Owner: Delivery Orchestrator.

Activate immediately after gh pr create and before marking the story done.

This skill keeps the delivery session alive through GitHub Actions CI execution. It detects failures, fetches logs, applies minimal fixes, and re-pushes — up to 3 remediation cycles. If CI does not converge within 3 cycles, it escalates without marking the story done.

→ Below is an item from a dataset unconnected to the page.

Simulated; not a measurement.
{"interface": "coincidence interface of RhAl(110) with O-terminated α-quartz SiO2(0001)", "series": ["Clean interfaces of RhAl(110) with liners and caps", "Clean interfaces of conductors with O-terminated α-quartz SiO2(0001)"], "method": "Plane-wave PAW r²SCAN in our DFT code, at 0 K, with a smooth cutoff centred on 540 eV. The cell is a superlattice of 224 atoms and 125 Å², with no vacuum. The wire, RhAl, has its own lattice, and its partner is strained to fit. The atoms and the period were relaxed with 3×2 k-points in the plane and 0.25 eV of Gaussian smearing. The works are from single points with 5×3 k-points and 0.2 eV, extrapolated to no smearing, each with a search for lower electronic states, magnetic ones included. The superlattice's k-points are staggered along z on purpose, for which our DFT code can warn of an asymmetric mesh. A parted cell has 13 Å of vacuum and a dipole correction, and was shaken and relaxed, with the atoms at the superlattice's second interface held. No reconstruction of a bare face was searched for. r²SCAN+rVV10, PBEsol and RPBE are single points on those structures, scaled to their own volumes of RhAl.", "search": "The learned potentials PET-MAD-XS and PET-MAD proposed forms of a slab, in three independent searches. They made 176 relaxations and 240 short anneals, over translations of one crystal and over the number of RhAl formula units at the interface. DFT's low forms then had 24 anneals of 20 ps on another learned potential. The first three searches were then repeated from new seeds, and DFT's low forms had 120 more anneals, of 40 ps. In r²SCAN, on the relaxations' mesh, that gave no slab over 0.05 eV lower. The orientation and the partner's termination were chosen, and not searched. The interface was kept sharp, so mixing and reaction weren't tried. The wire's termination was chosen too, and it kept its formula, though a real interface may be richer in one of its elements. r²SCAN relaxed 83 of the forms. The lowest (on the finer mesh, where several were close), or a more symmetric one within 0.03 eV of it, was closed into the superlattice, whose second interface is as cut. That was relaxed again when shaken. Nothing there was over 0.05 eV lower.", "known_errors": "On the same structures of nine interfaces with small repeats and no magnetic metal, two of them with compound wires, VASP's r²SCAN (with rVV10 for one), on other k-points, gave works of separation within 0.05 J/m², and within 1.4%, of our DFT code's. In 12 interfaces with elemental wires that were drawn at random, and in five on SiO2, further anneals of twice the length, from another seed, found no form over 0.05 eV lower. Nor did those and a new search in five with compound wires on SiC, graphene, Ta or Ti-terminated TiN. They found a lower slab for 2 of 18 compounds on N-terminated TiN, TaN or AlN, by up to 1% of the work of adhesion. Compounds on SiO2 and Si3N4 all had that further search, which found one for 9 of 14, so yet lower ones may remain there. Exchanging a compound wire's unlike atoms, as a potential proposed, lowered 13 of 98 superlattices by over 0.1 eV, and their records have the lower form or a doubt. About doubling an insulating partner moved the work of adhesion by at most 1.2% in 14 superlattices on SiC, Si3N4, SiO2 or Al2O3 that ends in O or Al2, and raised it by 0.4 to 6% in 11 on AlN. Thickening, capping or freeing the far side of such a partner in the search's few lowest slabs changed which of them was lowest in 5 of 34, by up to 1.3% of that work. No conductor's thickness was tested. A real liner is often amorphous, off its formula, oxidised or mixed with the wire, and a small cell has no widely spaced misfit dislocations.", "lab_check": "This sort missed its lab check, of works of adhesion. Differences between pairs were off by 1.35 J/m², or 143% of their measured size. Ours was the weakest of the one to three interfaces that we calculated for a pair. Those are at 0 K, and their bare faces can be far more reactive than real ones, while most measurements were made hot.", "doubts": ["Some of these results are doubtful; see the notes after them."], "works": {"about": "The work of adhesion parts the two materials, and leaves a perfect face of RhAl, for which any atoms come from or go to its bulk. Where the interface had moved the partner's atoms far, its face was also relaxed as cut, and the lower one counts. The work of separation leaves each face with the atoms that it had at the interface, in the nearest minimum, which needn't be their lowest. The last work parts the wire itself, and leaves its 22 nearest atoms in the cell on the partner, in the nearest minimum. The cut just behind its first, partial layer wasn't tried, and may be weaker.", "work_of_adhesion_J_m2": {"r²SCAN": 4.9, "r²SCAN+rVV10": 5.23, "PBEsol": 4.61, "RPBE": 3.91}, "work_of_separation_J_m2": {"r²SCAN": 5.13, "r²SCAN+rVV10": 5.46, "PBEsol": 4.86, "RPBE": 4.15}, "work_of_parting_within_the_wire_J_m2": {"r²SCAN": 3.95, "r²SCAN+rVV10": 4.46, "PBEsol": 4.29, "RPBE": 3.27}, "bonds_that_the_partners_bare_face_formed_in_r²SCAN_A": {"O-O": [1.61, 1.61, 1.61, 1.61, 1.61, 1.62]}, "weaker_cut_by_the_works_of_separation_and_of_parting": {"within the wire": ["r²SCAN", "r²SCAN+rVV10", "PBEsol", "RPBE"]}}, "r²SCAN": {"surface_cells_of_wire_and_partner": [10, 6], "angle_between_their_shortest_lattice_vectors_deg": 0.0, "wire_strain_percent": 0, "partner_principal_strains_percent": [0.9, -1.1], "wire_thickness_A": 12.4, "partner_thickness_A": 11.0, "wire_atoms_in_a_full_layer": 20, "wire_atoms_added_at_the_interface": 2, "wires_outer_layers": [{"atoms": 2, "spacing_from_the_partners_first_layer_A": 0.04}, {"atoms": 20, "spacing_from_the_partners_first_layer_A": 2.06}], "pairs_across_the_interface": {"Al-O": {"shortest_A": 1.72, "within_2.24_A": {"pairs_per_nm2": 12.8, "mean_A": 1.83}}, "Al-Si": {"shortest_A": 2.69, "within_2.78_A": {"pairs_per_nm2": 0.8, "mean_A": 2.69}}, "Rh-O": {"shortest_A": 2.26, "within_2.5_A": {"pairs_per_nm2": 2.4, "mean_A": 2.31}}, "Rh-Si": {"shortest_A": 3.27}}, "layers": {"the wire's first layer": {"Al": {"atoms": 2, "bader_charge_e": 2.46, "range_of_heights_A": 0.09}}, "the wire's second layer": {"Al": {"atoms": 9, "bader_charge_e": 2.09, "range_of_heights_A": 0.25}, "Rh": {"atoms": 11, "bader_charge_e": -1.65, "range_of_heights_A": 0.33}}, "the partner's first layer": {"O": {"atoms": 6, "bader_charge_e": -1.61, "range_of_heights_A": 1.44}}, "the wire's middle": {"Al": {"atoms": 20, "bader_charge_e": 2.16}, "Rh": {"atoms": 20, "bader_charge_e": -2.06}}, "the partner's middle": {"O": {"atoms": 24, "bader_charge_e": -1.68}, "Si": {"atoms": 7, "bader_charge_e": 3.37}}}, "work_functions_of_the_bare_faces_eV": {"wire": 4.91}, "sum_of_the_sizes_of_the_atoms_moments_muB": {"joined": 0.0, "parted between the materials": 0.0, "parted within the wire": 4.5}, "with_more_or_fewer_of_the_wires_atoms": {"about": "These are on the relaxations' mesh, with atoms taken from or given to bulk RhAl. The search's slabs have only about 8 Å of the wire, with a free face, and could slide and rebuild. Their silica's far side is bare and held as cut. In 14 such interfaces, capping that with hydrogen moved these slabs' differences by 0.25 eV on average (55% of their mean size, and at most 1.1 eV), so they're rough.", "lowest_slab_found_by_atoms_added_eV": {"-4": 1.48, "-2": 1.58, "0": 1.01, "+2": 0.0, "+4": 0.1, "+6": 0.2, "+8": 3.75, "+12": 1.81, "+14": 1.28, "+16": 0.84, "+18": 0.92, "+20": 0.4, "+22": 0.2}}}, "structure": {"about": "The superlattice's repeat, relaxed in r²SCAN, in Å. The interface is at z = 11.71, with the wire below it, and x is the wire's [001].", "cell": [[0.0, -8.425, 0.0], [14.893, 0.0, 0.0], [0.569, 0.2, 23.412]], "atoms": ["Al 10.593 -0.753 0.021", "Al 4.716 -5.036 0.026", "Al 1.743 -0.856 0.123", "Rh 12.223 -7.294 0.125", "Rh 9.065 -7.192 0.186", "Rh 6.030 -7.341 0.192", "Rh 6.085 -2.981 0.193", "Rh 12.112 -3.000 0.198", "Rh 0.259 -3.018 0.199", "Rh 0.202 -7.354 0.217", "Rh 3.105 -3.166 0.218", "Rh 3.170 -7.258 0.220", "Rh 9.143 -3.028 0.224", "Al 10.637 -7.156 2.079", "Rh 12.122 -5.085 2.113", "Al 13.597 -2.954 2.115", "Al 7.638 -2.942 2.128", "Al 7.613 -7.165 2.133", "Rh 0.200 -5.061 2.133", "Al 13.606 -7.187 2.142", "Al 10.629 -2.957 2.151", "Rh 9.132 -5.054 2.159", "Rh 6.172 -5.050 2.161", "Rh 9.135 -0.828 2.162", "Al 4.659 -2.949 2.167", "Rh 12.102 -0.830 2.168", "Al 1.688 -7.166 2.169", "Al 4.665 -7.177 2.173", "Rh 3.209 -0.860 2.187", "Rh 3.184 -5.080 2.188", "Rh 6.160 -0.845 2.188", "Rh 0.188 -0.885 2.192", "Al 1.693 -2.977 2.193", "Al 13.610 -5.064 4.182", "Al 10.623 -5.062 4.195", "Al 10.633 -0.838 4.208", "Al 1.693 -0.853 4.212", "Al 1.690 -5.066 4.219", "Al 7.636 -0.839 4.220", "Al 13.593 -0.855 4.223", "Al 4.666 -5.056 4.225", "Al 7.658 -5.051 4.226", "Rh 12.114 -2.964 4.244", "Rh 12.110 -7.152 4.251", "Al 4.688 -0.846 4.252", "Rh 9.135 -7.157 4.255", "Rh 0.202 -7.172 4.258", "Rh 9.134 -2.937 4.267", "Rh 0.196 -2.958 4.275", "Rh 6.165 -2.949 4.280", "Rh 6.160 -7.142 4.282", "Rh 3.185 -2.949 4.286", "Rh 3.184 -7.164 4.290", "Rh 12.110 -5.059 6.299", "Rh 12.107 -0.848 6.310", "Rh 0.203 -5.059 6.312", "Rh 0.210 -0.848 6.322", "Rh 9.127 -0.836 6.333", "Rh 9.134 -5.045 6.339", "Rh 3.180 -0.840 6.343", "Rh 3.186 -5.048 6.343", "Rh 6.159 -5.041 6.346", "Al 13.603 -7.172 6.353", "Rh 6.169 -0.831 6.354", "Al 10.613 -7.162 6.364", "Al 10.626 -2.949 6.368", "Al 13.596 -2.953 6.370", "Al 1.698 -7.166 6.378", "Al 1.693 -2.949 6.387", "Al 7.653 -7.157 6.391", "Al 4.675 -2.946 6.394", "Al 7.650 -2.939 6.395", "Al 4.678 -7.156 6.402", "Al 13.604 -5.082 8.378", "Rh 12.118 -7.197 8.385", "Rh 12.104 -2.951 8.394", "Rh 0.220 -7.179 8.423", "Rh 0.204 -2.944 8.425", "Al 13.653 -0.838 8.428", "Al 10.620 -5.060 8.429", "Al 1.682 -5.054 8.430", "Al 10.570 -0.850 8.435", "Rh 3.188 -7.147 8.440", "Al 7.636 -5.049 8.440", "Al 4.653 -0.835 8.444", "Rh 6.167 -2.922 8.449", "Rh 9.138 -7.166 8.456", "Rh 3.182 -2.958 8.458", "Rh 6.167 -7.159 8.458", "Rh 9.136 -2.933 8.472", "Al 1.682 -0.849 8.475", "Al 4.674 -5.048 8.485", "Al 7.671 -0.821 8.522", "Rh 15.014 -5.024 10.342", "Rh 12.145 -0.949 10.350", "Rh 12.095 -4.999 10.363", "Rh 3.149 -0.876 10.394", "Rh 6.180 -5.084 10.399", "Rh 3.121 -5.148 10.404", "Rh 6.108 -0.890 10.406", "Rh 9.151 -5.124 10.412", "Rh 15.071 -0.983 10.493", "Rh 9.194 -0.826 10.550", "Al 7.635 -2.856 10.657", "Rh 13.537 -7.177 10.673", "Al 10.802 -7.202 10.690", "Al 4.639 -7.110 10.691", "Al 1.588 -7.193 10.715", "Al 4.703 -2.966 10.761", "Al 1.685 -2.981 10.761", "Al 13.566 -3.027 10.822", "Al 10.637 -2.916 10.871", "Al 7.709 -7.166 10.906", "O 5.055 -8.110 12.119", "O 2.256 -3.939 12.179", "O 7.807 -3.775 12.184", "O 1.496 -6.941 12.441", "O 4.520 -2.760 12.502", "O 10.801 -7.010 12.540", "Al 13.121 -0.963 12.562", "O 7.318 -6.974 12.630", "Al 10.890 -5.178 12.648", "O 10.305 -3.341 12.679", "O 13.458 -2.783 12.696", "O 9.422 -0.824 12.799", "O 14.685 -0.430 13.034", "Si 3.411 -3.609 13.298", "Si 6.136 -7.833 13.319", "Si 8.832 -3.611 13.406", "Si 10.383 -8.248 13.525", "O 12.339 -5.060 13.556", "Si 0.934 -7.865 13.615", "O 4.141 -4.920 13.913", "O 6.737 -0.784 13.923", "Si 13.260 -3.829 13.944", "O 11.894 -0.608 13.983", "O 9.442 -5.093 13.985", "O 2.150 -0.318 14.241", "O 14.659 -4.411 14.493", "O 2.678 -2.878 14.540", "O 5.355 -7.127 14.553", "O 8.114 -2.910 14.660", "O 15.150 -7.018 14.815", "O 9.959 -7.489 14.899", "O 12.569 -2.919 15.100", "Si 4.602 -5.839 15.150", "Si 7.177 -1.661 15.186", "Si 2.247 -1.531 15.297", "Si 9.537 -6.007 15.384", "Si 12.108 -1.435 15.468", "Si 14.717 -5.659 15.535", "O 5.828 -2.090 15.981", "O 3.283 -6.215 16.011", "O 0.803 -1.698 16.013", "O 8.089 -6.012 16.031", "O 10.675 -1.462 16.145", "O 5.633 -5.123 16.186", "O 13.263 -5.859 16.204", "O 8.107 -0.882 16.257", "O 10.661 -5.359 16.338", "O 13.251 -0.741 16.357", "O 3.343 -1.224 16.435", "O 0.883 -5.286 16.681", "Si 6.974 -5.406 17.037", "Si 4.802 -1.455 17.069", "Si 14.629 -1.204 17.111", "Si 9.443 -1.080 17.133", "Si 12.044 -5.500 17.187", "Si 2.368 -5.613 17.194", "O 5.292 -0.010 17.586", "O 7.492 -4.013 17.647", "O 2.958 -4.234 17.780", "O 9.744 -8.105 17.874", "O 15.168 0.070 17.945", "O 12.349 -4.121 17.973", "O 14.354 -2.433 18.115", "O 9.331 -2.280 18.196", "O 6.783 -6.440 18.256", "O 11.909 -6.688 18.264", "O 4.704 -2.414 18.374", "O 2.296 -6.699 18.385", "Si 6.035 -7.742 18.836", "Si 8.430 -3.455 18.838", "Si 13.467 -3.486 18.957", "Si 10.847 -7.670 18.982", "Si 3.786 -3.581 18.995", "Si 1.276 -7.742 19.057", "O 9.351 -4.638 19.419", "O 11.593 -0.586 19.456", "O 7.068 -0.355 19.495", "O 14.433 -4.651 19.543", "O 2.176 -0.481 19.713", "O 4.697 -4.687 19.716", "O 4.992 -7.279 19.993", "O 7.536 -2.869 20.037", "O 2.755 -2.993 20.111", "O 12.785 -2.750 20.204", "O 15.322 -7.000 20.218", "O 10.177 -6.946 20.240", "Si 7.252 -1.424 20.704", "Si 12.272 -1.311 20.727", "Si 9.768 -5.462 20.756", "Si 4.693 -5.902 20.787", "Si 14.706 -5.634 20.788", "Si 2.271 -1.636 20.821", "O 13.456 -0.398 21.310", "O 10.957 -4.730 21.536", "O 3.283 -5.985 21.590", "O 5.921 -1.586 21.620", "O 0.868 -1.764 21.620", "O 8.456 -0.955 21.654", "O 13.466 -5.752 21.831", "O 8.568 -5.668 21.832", "O 5.820 -5.611 21.922", "O 0.830 -4.957 21.922", "O 11.268 -1.559 21.979", "O 3.319 -1.209 22.040", "Al 14.546 -0.772 22.608", "Al 2.395 -5.008 22.828", "Al 5.042 -0.738 22.899", "Al 11.279 -4.904 23.243", "Al 14.211 -4.830 23.274", "Al 8.151 -4.800 23.315", "Al 8.229 -0.649 23.361"]}, "notes_on_the_results": {"doubts": ["The searches didn't all end on one form, so a lower one may have been missed.", "Every layer of the partner has left its own lattice, by 0.22 Å or more, so the values are for that distorted crystal.", "The bare, oxygen-rich face pairs its oxygens in ways that differ from case to case, and the lowest wasn't searched for, so its works may be high.", "For the parted cell our DFT code warned of changed_order (in r²SCAN, r²SCAN+rVV10 and PBEsol)."]}, "run_times": ["search for the interface's forms with the learned potentials PET-MAD-XS and PET-MAD, 6 runs (182 atoms): 1,002 to 3,234 s each on 16 vCPUs (AMD EPYC, Intel Xeon).", "r²SCAN relaxation of a bulk crystal, in our DFT code, 2 runs (2 to 9 atoms): 7 to 9 s each on 8 vCPUs (AMD EPYC).", "r²SCAN relaxation, in our DFT code, 12 runs (178 to 204 atoms): 18 to 27 s each on one H100.", "r²SCAN relaxation, in our DFT code, 80 runs (178 to 224 atoms): 13 to 60 s each on one H200.", "anneals by molecular dynamics, and relaxations with a learned potential, and not DFT, 21 runs (182 to 204 atoms): 376 to 1,018 s each on one shared H100.", "r²SCAN single point, in our DFT code, 12 runs (184 to 224 atoms): 13 to 258 s each on one H200.", "search for the second interface's translation with the learned potential PET-MAD (224 atoms): 684 s on 8 vCPUs (AMD EPYC).", "r²SCAN+rVV10 relaxation of a bulk crystal, in our DFT code (2 atoms): 11 s on 8 vCPUs (AMD EPYC).", "r²SCAN+rVV10 single point, in our DFT code, 4 runs (222 to 224 atoms): 53 to 238 s each on one H200.", "PBEsol relaxation of a bulk crystal, in our DFT code (2 atoms): 7 s on 8 vCPUs (AMD EPYC).", "PBEsol single point, in our DFT code, 5 runs (222 to 224 atoms): 29 to 74 s each on one H200.", "RPBE relaxation of a bulk crystal, in our DFT code (2 atoms): 13 s on 8 vCPUs (AMD EPYC).", "RPBE single point, in our DFT code, 5 runs (222 to 224 atoms): 33 to 114 s each on one H200.", "r²SCAN+rVV10 single point, in our DFT code (222 atoms): 81 s on one H100."]}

Do NOT use gh pr checks --watch. Active polling is mandatory to ensure the log file receives periodic output and the daemon heartbeat monitor does not falsely kill the session. See AC7.


External Dependencies

  • gh CLI authenticated with repo + actions:read scopes (already present in the project environment — no additional setup required).

Process

Initialization

cycle = 0
flaky_retry_used = false
previous_failure_signatures = {}   # map: check_name → error_message_hash

Step 0 — Branch Protection Check (once, before loop)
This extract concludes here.